Known Issues and Limitations for Sherpa 4.12
If you think you have found a bug in Sherpa which is not shown here, please submit a ticket to the CXC Helpdesk describing the problem. An active list of development issues can also be found on Sherpa GitHub site.
IPython Packaged with CIAO OTS
CIAO includes IPython in the CIAO OTS directory which is used by Sherpa to provide command-line user interfaces. These programs create an IPython profile in the directory $HOME/.ipython-ciao/.
If IPython users want any personal customizations to be available when running CIAO, they will have to copy them from $HOME/.ipython/ to $HOME/.ipython-ciao/.
RMF and ARF energy range must be the same.
If an RMF and ARF with different energy ranges are assigned to a data set in Sherpa, Sherpa will print an error message when trying to fit the data: ValueError: RMF data is invalid or inconsistent. See the CIAO Imaging Spectroscopy threads to learn how to create an ARF and RMF with the same energy range.
Applying a PSF
set_psf should not be used when a PSF model has been applied manually.
The Sherpa set_full_model functionality provides users with the flexibility to define model expressions that apply instrument responses or PSFs to some model components, while not applying the response or the PSF to other model components in the model expression. When a PSF has been applied to a model expression in this way - e.g., "set_full_model(psf1(gauss2d.g1) + beta2d.b1+const2d.c1)"- it is not necessary to apply the PSF with set_psf in the usual way when defining model expressions automatically with set_model; doing so will erroneously apply the PSF twice in the final model expression used for fitting.
# Manual application of a PSF sherpa> load_image("image.fits") sherpa> load_psf("psf1","psf.fits") sherpa> set_full_model(psf1(gauss2d.g1) + beta2d.b1+const2d.c1) sherpa> show_model() Model: 1 ((psfmodel.psf1(gauss2d.g1) + beta2d.b1) + const2d.c1) ... # Automatic application of a PSF with set_psf() sherpa> load_image("image.fits") sherpa> load_psf("psf1","psf.fits") sherpa> set_model(gauss2d.g1) sherpa> set_psf(psf1) sherpa> show_model() ... Model: 1 psfmodel.psf1(gauss2d.g1) ...
User-specified PSF 'origin' position is off by 1 pixel in x and y directions.
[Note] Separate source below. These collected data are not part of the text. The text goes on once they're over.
Calculated properties

Crystal; Space group; System; measured; Theory; Remark; Result
hexagonal Fe2GeSi; P-6m2, hexagonal; +3% (0001) biaxial strain; -; DFT-PBEsol; -; strain normal to the (0001) plane -1.911 %
rhombohedral TaNb5N6; R32, rhombohedral; under 3 GPa pressure; -; DFT-PBE; -; "lattice constant a 5.107 Å; lattice constant c 17.26 Å; density 9.324 g/cm³; mean distance to the nearest neighbour 2.221 Å; shortest distance from Nb to its first shell of neighbours 2.224 Å; longest distance from Nb to its first shell of neighbours 2.235 Å"
hexagonal InGaO3; -; under uniaxial strain of +1.5% in the [0001] direction; -; DFT-PBEsol; without LO-TO splitting; highest zone-center phonon 629 cm-1
tetragonal In3Al2N5; I-4m2, tetragonal; -; -; DFT-PBEsol; -; "density 5.853 g/cm³; mean distance to the nearest neighbour 2.034 Å; lattice constant a 3.352 Å; lattice constant c 23.65 Å; mean distance from the N site to its 4 nearest neighbours 2.057 Å"
trigonal Ga2CS; P3m1, trigonal; +2% (0001) biaxial strain; -; DFT (LDA); -; "energy relative to the unstrained cell 10.59 meV/atom; mean in-plane stress, positive in tension 5.258 GPa"
trigonal ZrSnSe4; P-3m1, trigonal; -; -; GW (G₀W₀@PBE); -; calculated smallest direct gap 1.472 eV
tetragonal GeO2; I-4m2, tetragonal; -1% (100) biaxial strain; unstrained GeO2 (rutile, P42/mnm): band gap = 4.6 eV (single crystal, spectroscopic ellipsometry); BLYP; -; calculated smallest direct gap 3.389 eV
CaS3; Pmm2; -; -; optB86b-vdW; -; mean Fermi velocity 13.08 10⁵ m/s
hexagonal RbAlSiO4; P63, hexagonal; under uniaxial strain of +3% in the [11-20] direction; -; DFT-PBE; -; calculated band gap 4.4 eV
orthorhombic LiNiPtO4; Pmc21, orthorhombic; -; -; DFT (r2SCAN); -; largest spin moment on one atom 1.450 μB
HfZr3Si3Ge; Pm; -; -; MACE-MPA-0 (machine-learned potential); -; volume 18 Å³/atom
Heusler MnCo2Ge; -; -; ordered moment = 3.6 μB (L21, for Mn); LAK; -; "density of states within about 0.2 eV of the Fermi level 0.336 states/eV per atom; mean Fermi velocity 5.475 10⁵ m/s; spin polarisation near the Fermi level 49.15 %; largest spin moment on one atom 3.282 μB"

Calculated properties

Ni3In2S2 (R-3m), spin-orbit: if heavy by r²SCAN → minimum over directions of the phonon-limited resistivity ρ at 300 K (r2SCAN, with SOC correction if any) 20.24 uOhm cm, ratio of worst-direction to best-direction resistivity in r2SCAN, after any SOC correction 2.27, phonon contribution to the resistivity at 77 K from Ziman's formula with the r2SCAN functional and any spin-orbit coupling (SOC) correction 3.69 uOhm cm, temperature coefficient of the phonon-limited resistivity at 300 K (r2SCAN, with any spin-orbit correction) 0.378 % per K, Drude relaxation time at 300 K (r2SCAN, with any spin-orbit correction) 18.6 fs, plasma energy ħω_p (r2SCAN) 3.25 eV
cubic Cu7 Ni1 (Fm-3m) by r²SCAN → minimum over directions of the phonon-limited resistivity ρ at 300 K (r2SCAN, with SOC correction if any) 2.78 uOhm cm
cubic Be2 Cu1 Ni1 (Fm-3m), spin-orbit: if heavy by r²SCAN → minimum over directions of the phonon-limited resistivity ρ at 300 K (r2SCAN, with SOC correction if any) 5.33 uOhm cm, ratio of worst-direction to best-direction resistivity in r2SCAN, after any SOC correction 1.00, phonon contribution to the resistivity at 77 K from Ziman's formula with the r2SCAN functional and any spin-orbit coupling (SOC) correction 0.60 uOhm cm, temperature coefficient of the phonon-limited resistivity at 300 K (r2SCAN, with any spin-orbit correction) 0.412 % per K, Drude relaxation time at 300 K (r2SCAN, with any spin-orbit correction) 12.5 fs, plasma frequency ωp (r²SCAN, with any spin-orbit correction) 8.56 eV
tetragonal N4 O1 Ti8 (P-4m2) by r²SCAN → minimum over directions of the phonon-limited resistivity ρ at 300 K (r2SCAN, with SOC correction if any) 77.50 uOhm cm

intermetallic WCo7 (space group I4/mmm) was studied in r2SCAN meta-GGA (remark: doubtful: it includes the strain energy of another functional's geometry), where its formation energy from the elements equals 0.12 eV atom⁻¹. ZnCd2SSe2 (space group Cmc2_1) (+2.4% uniaxial strain along [100]) was studied in mBJ, where its average electron effective mass equals 0.20 m0. SrGeF (space group R-3m) (+4.5% shear strain between [1-100] and [11-20]) was studied in HSE06 hybrid DFT, where its calculated lowest direct bandgap equals 1.049 eV, its strain energy equals 4.966 meV atom⁻¹ and its shear stress equals 1.678 GPa. C10H10Cl4N2Pt (space group C2/m) (at 6 GPa) was studied in rVV10, where its hole conductivity effective mass (directional harmonic mean) equals 3.079 m0. Within HSE06 hybrid DFT, CdCr2VO6 (space group R3) (R3 order with 12% unlike pairs) is found to have a total magnetic moment per atom of 0.70 μB/atom. Within r2SCAN meta-GGA, ScAlO3 (scandium aluminum oxide) (space group P6_3/mmc) (remark: without LO-TO splitting) is found to have a highest Γ-point phonon frequency of 788 cm⁻¹. Within r2SCAN meta-GGA, Ni3Tl2SeS (space group R3m) is found to have an average volume per atom of 17.8 Å3/atom. intermetallic Ti2Ag (space group I4/mmm) (+0.75% uniaxial strain along [100]) was studied in r2SCAN meta-GGA, where its c-axis length equals 11.76 Å, its density equals 6.581 g/cm^3, its mean distance to the closest neighbouring atom equals 2.829 Å, its shortest bond length from Ag to its first coordination sphere equals 2.903 Å, its longest Ag–neighbour distance in the first coordination sphere equals 2.964 Å and its mean transverse normal strain equals -0.248 %. When unstrained Ti2Ag (MoSi2 type (C11b), I4/mmm) is measured, c = 11.82 Å.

Within DD-PBE0 on HSE06 geometries, Si on N's site next to interstitial H in β-Si3N4 (P63/m) (charge -1, spin 1/2, on the N site with 3 Si at a mean 1.74 Å, about C1 symmetry, nucleus: N with 3 Si at 1.72 to 1.77 Å, 3.63 Å from the atom with the most spin) (remark: this charge is never the stable one) is found to have an isotropic ¹⁴N hfcc of 12.7 MHz, a dipolar hyperfine coupling T of ¹⁴N (A∥ = A_iso + 2T) of 1.36 MHz, a CQ(¹⁴N) of -2.24 MHz and a local spin population from Voronoi analysis of 0.032 electrons.
The vacancy-aluminum pair (V_Ga–Al_Ga) in GaN (charge 0, spin 3/2, about Cs symmetry, nucleus: N with 1 Al at 1.87 Å and 2 Ga at 1.92 Å, 3.51 Å from the atom with the most spin) was studied in DD-PBE0 on HSE06 geometries, where its isotropic ¹⁴N hfcc equals 10.4 MHz, its dipolar hyperfine coupling T of ¹⁴N (A∥ = A_iso + 2T) equals 9.30 MHz, its CQ(¹⁴N) equals 2.79 MHz and its local spin population from Voronoi analysis equals 0.598 electrons.
Within r2SCAN on HSE06 geometries, As on Al's site in wurtzite AlN (P63mc) (charge -3, spin 1/2, about C1 symmetry, nucleus: N with 4 Al at 1.81 to 2.04 Å, 2.42 Å from the atom with the most spin) (remark: this charge is never the stable one; in a test radical the isotropic part was over 25% off the all-electron value) is found to have an isotropic ¹⁴N hfcc of 6.78 MHz and a dipolar hyperfine coupling T of ¹⁴N (A∥ = A_iso + 2T) of 2.27 MHz.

DFT results

crystal & symmetry & system & functional & remark & result \\
\hline
Sc$_{2}$Pt$_{4}$AlSi$_{3}$ & #115 & neutral Sc self-interstitial (Sc$_{i}$), 40 atoms/cell & r2SCAN & - & density of electronic states g(E) within roughly 0.4 eV on either side of the Fermi level 0.485 states/eV per atom \\
NiAu$_{3}$ & #123 & - & HSE06 & doubtful: the average over energy may be far from the value at the Fermi level itself, and can even change the other way & density of electronic states g(E) within roughly 0.4 eV on either side of the Fermi level 0.440 states/eV per atom \\
Co6BGe2 & P-62m & neutral B-on-Ge antisite, 27-atom cell & r²SCAN+rVV10 & - & density of electronic states g(E) within roughly 0.4 eV on either side of the Fermi level 0.739 states/eV per atom; degree of spin polarisation around E$_{F}$ -67.00 %; net spin magnetisation per cell 22.73 Bohr magnetons; highest spin moment of any atom 1.496 Bohr magnetons \\
CsTcCl6 & R-3m & K substituting for Cs, 1 in 4 & optB88-vdW & doubtful: the average over energy may be far from the value at the Fermi level itself, and can even change the other way & density of electronic states g(E) within roughly 0.4 eV on either side of the Fermi level 0.859 states/eV per atom \\
Pt2PdGe & Fmmm & neutral Pt vacancy (13-fold site), 32-atom cell & LDA & - & density of electronic states g(E) within roughly 0.4 eV on either side of the Fermi level 0.400 states/eV per atom \\
Zr2RuPt3Si4 & P-4m2 & neutral Pt vacancy (5-fold site), 30-atom cell & r2SCAN & - & density of electronic states g(E) within roughly 0.4 eV on either side of the Fermi level 0.309 states/eV per atom \\
V & #223 & neutral lattice vacancy (v$_{V}$) (12-fold site), 32 atoms/cell & HSE06 & - & density of electronic states g(E) within roughly 0.4 eV on either side of the Fermi level 0.899 states/eV per atom \\
CuS & #216 & - & r2SCAN & - & density of electronic states g(E) within roughly 0.4 eV on either side of the Fermi level 0.754 states/eV per atom \\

If the user chooses to set the optional, hidden 'origin' parameter of a PSF model to the (x,y) coordinates of a chosen pixel in that kernel, the position should be decremented by one in both x and y directions. For example, if DS9 was used to find that the brightest pixel is at (122, 131), 'psf.origin' should be set equal to '(121, 130)'. This is necessary because Sherpa internally stores data, PSF, and kernel information as NumPy arrays - which start counting from element 0 - whereas DS9 uses pixel coordinates, with the first pixel having a value of (1,1).
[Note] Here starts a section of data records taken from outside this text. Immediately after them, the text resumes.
{"formula": "Ca2Au2AsSb", "sg": "P3m1", "xc": "optB88-vdW", "E_form [eV per atom]": -0.84}
{"formula": "PdNi2Ga", "sg": "No. 123", "xc": "r2SCAN meta-GGA", "E_form [eV per atom]": -0.30}
{"formula": "HfZr2Ti3Nb3Pd3", "sg": "Cmm2", "xc": "PET-OMat-S (machine-learned potential)", "E_form [eV per atom]": -0.33}
{"formula": "BaBi2Al2O7", "sg": "No. 155", "xc": "MACE-MPA-0 (machine-learned potential)", "E_form [eV per atom]": -2.38}
{"formula": "YBiS3", "sg": "No. 11", "xc": "r2SCAN meta-GGA", "E_form [eV per atom]": -1.40}
{"formula": "Be2HgZnTe4", "sg": "No. 8", "xc": "r2SCAN meta-GGA", "E_form [eV per atom]": -0.36}
{"formula": "Co7Al2", "sg": "No. 164", "xc": "PET-OMat-S (machine-learned potential)", "E_form [eV per atom]": -0.18}
{"formula": "HfNbNi", "sg": "No. 46", "xc": "SCAN", "remark": "doubtful: it includes the strain energy of another functional's geometry", "E_form [eV per atom]": -0.30}
{"formula": "ZrTaNbRu3", "sg": "P4mm", "xc": "MACE-MPA-0 (machine-learned potential)", "E_form [eV per atom]": -0.38}
{"formula": "V2MoIr", "sg": "No. 225", "xc": "r²SCAN+SOC", "E_form [eV per atom]": -0.41}
{"formula": "NbNi3", "sg": "No. 221", "xc": "SCAN", "remark": "doubtful: it includes the strain energy of another functional's geometry", "E_form [eV per atom]": -0.12, "experiment": "NbNi3 (Pmmn): formation enthalpy -127.2 kJ/mol (powder, calorimetry)"}
{"formula": "HfMoTi2N4", "sg": "No. 47", "xc": "DFT (PBEsol)", "E_form [eV per atom]": -1.49}
{"formula": "Cd4Mg2STe5", "sg": "No. 156", "xc": "PET-OMAD-S (machine-learned potential)", "E_form [eV per atom]": -0.58}
{"formula": "CuPSe", "sg": "No. 62", "xc": "PET-MAD-S 1.6 (machine-learned potential)", "E_form [eV per atom]": -0.20}
{"formula": "Ga2B2As3Sb", "sg": "No. 160", "xc": "DFT (PBEsol)", "E_form [eV per atom]": 0.05}
{"formula": "Cu3AlGa2S6", "sg": "No. 12", "xc": "PET-OMAD-S (machine-learned potential)", "E_form [eV per atom]": -0.50}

Computed values

clean (0001) facet of Ru, reaction CHO2* → H* + CO2 at a full inhibitor layer of HCOOH (bound by HCOOH → CHO2* + ½ H2; 7.6 per nm²), 1.57 nm² cell; r²SCAN+rVV10; QTAIM charge of the reacting C atom at the transition state 1.44 e; QTAIM charge of the reacting H atom at the transition state -0.06 e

PBEsol gives HfO9Pb3Zr2 in P3m1 a θ_D from the mean sound velocity of 351.6 K.
SevenNet-l3i5 (machine-learned potential) gives Hf3Nb3Pd2 in Immm a θ_D from the mean sound velocity of 177.1 K.
BEEF-vdW gives Al2RhRu in P4/mmm a θ_D from the mean sound velocity of 524.7 K.
PBEsol predicts that zirconium germanate in C2/m has a θ_D from the mean sound velocity of 349.7 K.
MACE-MPA-0 (machine-learned potential) gives Ge4SSe2Sn2Te3 in Cm a θ_D from the mean sound velocity of 171.6 K.
PBEsol gives CsMgNaO2 in C2/c a θ_D from the mean sound velocity of 293.5 K.
PBEsol gives BiGaPt2Zr2 in I-42d a θ_D from the mean sound velocity of 273.7 K.
PBEsol gives K2TeSe3 in Cc a θ_D from the mean sound velocity of 143.3 K.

sherpa> print get_psf() psfmodel.psf Param Type Value Min Max Units ----- ---- ----- --- --- ----- psf.kernel frozen psf_f1_norm_0.25pix.fits psf.size frozen (256, 256) (256, 256) (256, 256) psf.center frozen (128, 128) (128, 128) (128, 128) psf.radial frozen 0 0 1 psf.norm frozen 1 0 1 sherpa> psf.origin = [121,130] sherpa> print get_psf() psfmodel.psf Param Type Value Min Max Units ----- ---- ----- --- --- ----- psf.kernel frozen psf_f1_norm_0.25pix.fits psf.size frozen (256, 256) (256, 256) (256, 256) psf.center frozen (128, 128) (128, 128) (128, 128) psf.origin frozen (121, 130) (121, 130) (121, 130) psf.radial frozen 0 0 1 psf.norm frozen 1 0 1
If psf.origin is not set by the user - leaving Sherpa to automatically locate the position of the brightest pixel in the kernel and set this as the origin - Sherpa will find the correct location, provided that a) the brightest pixel should coincide with the origin in the analysis, and b) that there is only one pixel that has that brightest value.
PSF Images must have even-numbered axis lengths.
Caveat: PSF images should have axis lengths with even number of pixel. An odd number of pixels may result in the data being fitted to appear to be shifted by 1 pixel in either direction.
Users can crop the PSF to an even number of pixels using DM filtering syntax
sherpa> load_psf("mypsf", "psf.fits[#1=1:100,#2=1:100]")
Image fitting in sherpa should only be done in either physical or image (logical) coordinates. Sherpa does not take size of pixels into account when set_coord is used to change to world (wcs).
Narrow 2D Gaussians
Sherpa evaluates 2D models at the center of the pixel. If the model changes rapidly within a pixel, it can lead to unexpected results. This can happen if a Gaussian, or other 2D model, is given a small FWHM (much less than a pixel). The example below illustrates the problem
sherpa> dataspace2d(100,100) sherpa> set_model(gauss2d.g1) sherpa> g1.xpos = 50 sherpa> g1.ypos = 50 sherpa> g1.fwhm = 0.01 sherpa> g1.ampl = 1.0 sherpa> calc_model_sum2d() 1.0 sherpa> g1.xpos = 50.1 sherpa> calc_model_sum2d() 3.8725919148189143e-121
Here a 2D Gaussian with a FWHM=0.01 pixel is created. When the Gaussian is center on the pixel center, the sum of the model is 1.0. However, shifting the narrow Gaussian by a small amount, 0.1 pixels in the X direction, results in the model now essentially summing to 0.
This leads to very steep slopes in the error surface separated by large areas where the fit statistic barely changes with positon. The error surface looks like a stair case rather than say the classic parabolic shape.
sherpa> load_data("psf.fits") sherpa> load_psf("p", "psf.fits") sherpa> set_psf("p") sherpa> set_model(gauss2d.g1) sherpa> g1.fwhm=0.1 sherpa> freeze(g1.fwhm) sherpa> set_method("neldermead") sherpa> g1.xpos = 196/2.0 sherpa> g1.ypos = 138/2.0 sherpa> fit() ... g1.xpos 97.9973 g1.ypos 68.9982 g1.ampl 1.00023 sherpa> int_unc( g1.xpos, min=96, max=100, nloop=400)
Here the same data are loaded as both the dataset and the PSF. A 2D Gaussian is used to approximate a delta function and the data are fit. Trying to run conf will yeild tiny errors on the xpos and ypos values. It is best to look at the error surface using int_unc.
The stair-step error surface is a result of the Gaussian only being evaluated at the pixel center. The large region between the pixels is when the model evaluates to approximately zero.
This is not restricted just to Gaussians. All 2D models behave the same way.